Is it time to pay college athletes?
The debate whether the NCAA should pay college athletes or not has been a controversial topic for years. On average, the college sports industry generates $11 billion in annual revenues. The school’s athletes create the drive behind most of these earnings. However, the NCAA members continue to forbid the sharing of revenues with their student-athletes.
The NCAA has plenty of money left over that they can and should be paying their athletes with.
By paying college athletes, players will more than likely remain at that school for his/her entire college career. The coaching staff will be able to mentor the same athletes for four years. This is beneficial for the school itself because graduation rates will increase tremendously.
Usually, a school’s top athletes will go on to play professional sports in the future. By paying student athletes, schools are already treating them like professionals, encouraging them to continue the kind of dedication and perseverance when they eventually move up to that level.
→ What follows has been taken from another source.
Å of both atoms' shortest: Nb–N 4.5 per nm² at 2.10–2.28 Å, Sr–N 3.4 per nm² at 2.62–2.84 Å, Sr–C 1.1 per nm² at 2.65 Å, Nb–Cd 1.1 per nm² at 2.85 Å, Sr–Cd 1.1 per nm² at 3.26 Å", "structure": {"cell_A": [[-7.64, 5.643, 0.0], [-8.178, -5.643, 0.0], [0.0, 0.0, 48.0]], "symbols": "Cd C N N Cd C N N Cd C N N Cd C N N Cd C N N Cd C N N Cd C N N Cd C N N Cd C N N Cd C N N Cd C N N Cd C N N Cd C N N Cd C N N Cd C N N Cd C N N Cd C N N Cd C N N Cd C N N Cd C N N Cd C N N Cd C N N Cd C N N Cd C N N Cd C N N Cd C N N Cd C N N Cd C N N Cd C N N Cd C N N Cd C N N Cd C N N Cd C N N Sr O O O O Sr O Nb Nb O Sr O O O O Sr O Nb Nb O Sr O O O O Sr O Nb Nb O Sr O O O O Sr O Nb Nb O Sr O O O O Sr O Nb Nb O Sr O O O O Sr O Nb Nb O Sr O O O O Sr O Nb Nb O Sr O O O O Sr O Nb Nb O Sr O O O O Sr O Nb Nb O Sr O O O O Sr O Nb Nb O", "substrate_atoms": 132, "positions_from_the_learned_potential_A": [[-5.27, -0.0, 7.29], [-9.09, 2.82, 7.08], [-8.07, 3.51, 7.09], [-10.1, 2.12, 7.09], [-6.45, 2.82, 8.71], [-7.9, 0.0, 8.9], [-6.82, 0.57, 8.91], [-3.71, -0.57, 8.91], [-5.27, 0.0, 10.64], [-9.09, 2.82, 10.59], [-7.97, 3.31, 10.58], [-10.22, 2.33, 10.58], [-6.46, 2.82, 12.35], [-7.91, 0.0, 12.35], [-6.77, 0.48, 12.35], [-3.77, -0.48, 12.35], [-5.27, 0.0, 14.12], [-9.09, 2.82, 14.12], [-7.96, 3.3, 14.12], [-10.23, 2.35, 14.12], [-6.46, 2.82, 15.89], [-7.91, 0.0, 15.89], [-6.77, 0.48, 15.89], [-3.77, -0.48, 15.89], [-5.27, 0.0, 17.65], [-9.09, 2.82, 17.65], [-7.96, 3.3, 17.65], [-10.23, 2.35, 17.65], [-6.46, 2.82, 19.42], [-7.91, 0.0, 19.42], [-6.77, 0.48, 19.42], [-3.77, -0.48, 19.42], [-5.23, -0.03, 21.11], [-9.09, 2.86, 21.19], [-7.98, 3.36, 21.13], [-10.21, 2.35, 21.24], [-6.46, 2.93, 22.89], [-7.91, -0.1, 22.77], [-6.78, 0.34, 22.72], [-3.82, -0.56, 23.1], [-10.26, 0.14, 24.62], [-9.05, 2.8, 24.85], [-8.15, 2.45, 24.17], [-10.03, 3.17, 25.56], [-15.81, -0.0, 7.29], [-11.99, -2.82, 7.08], [-10.98, -2.13, 7.09], [-4.83, 2.12, 7.09], [-9.36, -2.82, 8.71], [-2.63, 0.0, 8.9], [-1.55, 0.57, 8.91], [-14.26, -0.57, 8.91], [-15.82, 0.0, 10.64], [-3.82, 2.82, 10.59], [-10.87, -2.33, 10.58], [-4.95, 2.33, 10.58], [-9.36, -2.82, 12.35], [-2.64, 0.0, 12.35], [-1.5, 0.48, 12.35], [-14.32, -0.48, 12.35], [-8.18, -5.64, 14.12], [-12.0, -2.82, 14.12], [-10.86, -2.35, 14.12], [-4.95, 2.35, 14.12], [-9.36, -2.82, 15.89], [-2.64, 0.0, 15.89], [-1.5, 0.48, 15.89], [-14.32, -0.48, 15.89], [-8.18, -5.64, 17.65], [-12.0, -2.82, 17.65], [-10.86, -2.35, 17.65], [-4.95, 2.35, 17.65], [-9.36, -2.82, 19.42], [-2.64, 0.0, 19.42], [-1.5, 0.48, 19.42], [-14.32, -0.48, 19.42], [-8.18, -5.63, 21.2], [-3.85, 2.83, 21.31], [-10.9, -2.32, 21.3], [-4.97, 2.33, 21.32], [-9.38, -2.88, 22.92], [-2.69, -0.08, 23.11], [-1.57, 0.43, 23.12], [-14.23, -0.44, 22.97], [-5.65, 0.19, 24.64], [-12.06, -2.45, 25.27], [-10.84, -2.57, 25.38], [-5.11, 3.28, 25.34], [-10.54, -0.0, 7.29], [-6.72, -2.82, 7.08], [-5.71, -2.13, 7.09], [-7.74, -3.52, 7.09], [-11.73, 2.82, 8.71], [-13.17, 0.0, 8.9], [-12.09, 0.57, 8.91], [-8.98, -0.57, 8.91], [-10.54, 0.0, 10.64], [-6.73, -2.82, 10.59], [-5.6, -2.33, 10.58], [-7.85, -3.31, 10.58], [-4.09, -2.82, 12.35], [-13.18, 0.0, 12.35], [-12.05, 0.48, 12.35], [-9.04, -0.48, 12.35], [-10.55, 0.0, 14.12], [-6.73, -2.82, 14.12], [-5.59, -2.35, 14.12], [-7.86, -3.3, 14.12], [-4.09, -2.82, 15.89], [-13.18, 0.0, 15.89], [-12.05, 0.48, 15.89], [-9.04, -0.48, 15.89], [-10.55, 0.0, 17.65], [-6.73, -2.82, 17.65], [-5.59, -2.35, 17.65], [-7.86, -3.3, 17.65], [-4.09, -2.82, 19.42], [-13.18, 0.0, 19.42], [-12.05, 0.48, 19.42], [-9.04, -0.48, 19.42], [-10.56, 0.02, 21.13], [-6.75, -2.86, 21.17], [-5.62, -2.38, 21.19], [-7.88, -3.33, 21.14], [-4.11, -2.76, 22.88], [-13.15, 0.12, 23.08], [-12.05, 0.68, 23.16], [-9.06, -0.55, 22.83], [-8.22, -5.56, 24.97], [-6.76, -3.04, 24.95], [-5.78, -2.74, 25.67], [-7.69, -3.34, 24.28], [-8.05, -1.34, 40.92], [-5.91, 2.99, 39.87], [-9.87, -2.63, 39.86], [-6.47, 0.08, 39.74], [-9.65, 0.12, 39.7], [-3.88, 1.6, 39.06], [-7.78, 4.06, 38.17], [-10.04, -1.3, 38.5], [-13.96, -1.31, 38.52], [-4.09, -0.98, 38.51], [-7.94, 1.54, 38.43], [-5.52, 2.79, 37.15], [-10.44, -2.86, 37.17], [-6.13, -0.04, 36.89], [-9.87, -0.07, 36.87], [-12.01, -1.3, 35.72], [-7.91, 1.77, 35.72], [-10.18, -4.12, 35.62], [-5.9, 1.53, 35.63], [-3.96, 1.26, 35.45], [-8.01, -1.26, 35.56], [-5.68, 3.05, 34.31], [-10.24, -2.6, 34.29], [-6.16, 0.22, 34.1], [-9.77, 0.23, 34.08], [-3.93, 1.54, 32.83], [-7.77, 4.11, 32.78], [-10.01, -1.29, 32.76], [-13.97, -1.29, 32.76], [-4.08, -1.06, 32.74], [-7.92, 1.52, 32.69], [-5.71, 2.87, 31.41], [-10.29, -2.79, 31.42], [-6.16, 0.04, 31.25], [-9.79, 0.02, 31.27], [-11.98, -1.27, 29.91], [-7.9, 1.74, 30.03], [-10.13, -4.11, 29.88], [-5.94, 1.53, 29.89], [-3.94, 1.26, 29.91], [-7.98, -1.24, 29.79], [-5.54, 3.03, 28.55], [-10.33, -2.65, 28.5], [-6.12, 0.2, 28.43], [-9.81, 0.12, 28.44], [-3.94, 1.42, 27.28], [-7.74, 3.71, 27.5], [-9.94, -1.27, 27.08], [-14.01, -1.24, 27.12], [-4.01, -1.09, 27.28], [-7.79, 4.3, 40.92], [-6.18,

The limitation of corruption from external influences is another beneficial factor of paying college athletes. College athletes are constantly being corrupted by agents, boosters, and bribes from outside sources. There have been such scandals in the past that involved players taking money and even point-shaving. These issues could all be eliminated by providing a salary for college athletes on all levels.
Another main factor for student athletes choosing a school is the tuition fees. Especially for top Division I schools, the tuition is higher than most. Players would be able to afford decent meals, housing, and be able to send money back home. Many of these athletes come from urban, lower class families and have to leave school because of unimaginable pressure to be the main provider for their family at a young age. These top notch athletes don’t even have the opportunity to work and earn money because their schedules are filled with training, school, games, and practices.
Most college athletes on the Division II and III levels are done with their sport after college. Most do not continue to the pro level. Many of these athletes work hard day in and day out, and don’t get paid a cent for the time they put into being a collegiate athlete.
By giving athletes the money they deserve with all the revenue these schools generate, it will maximize long term benefits for the school, and keep the athletes and coaches happy.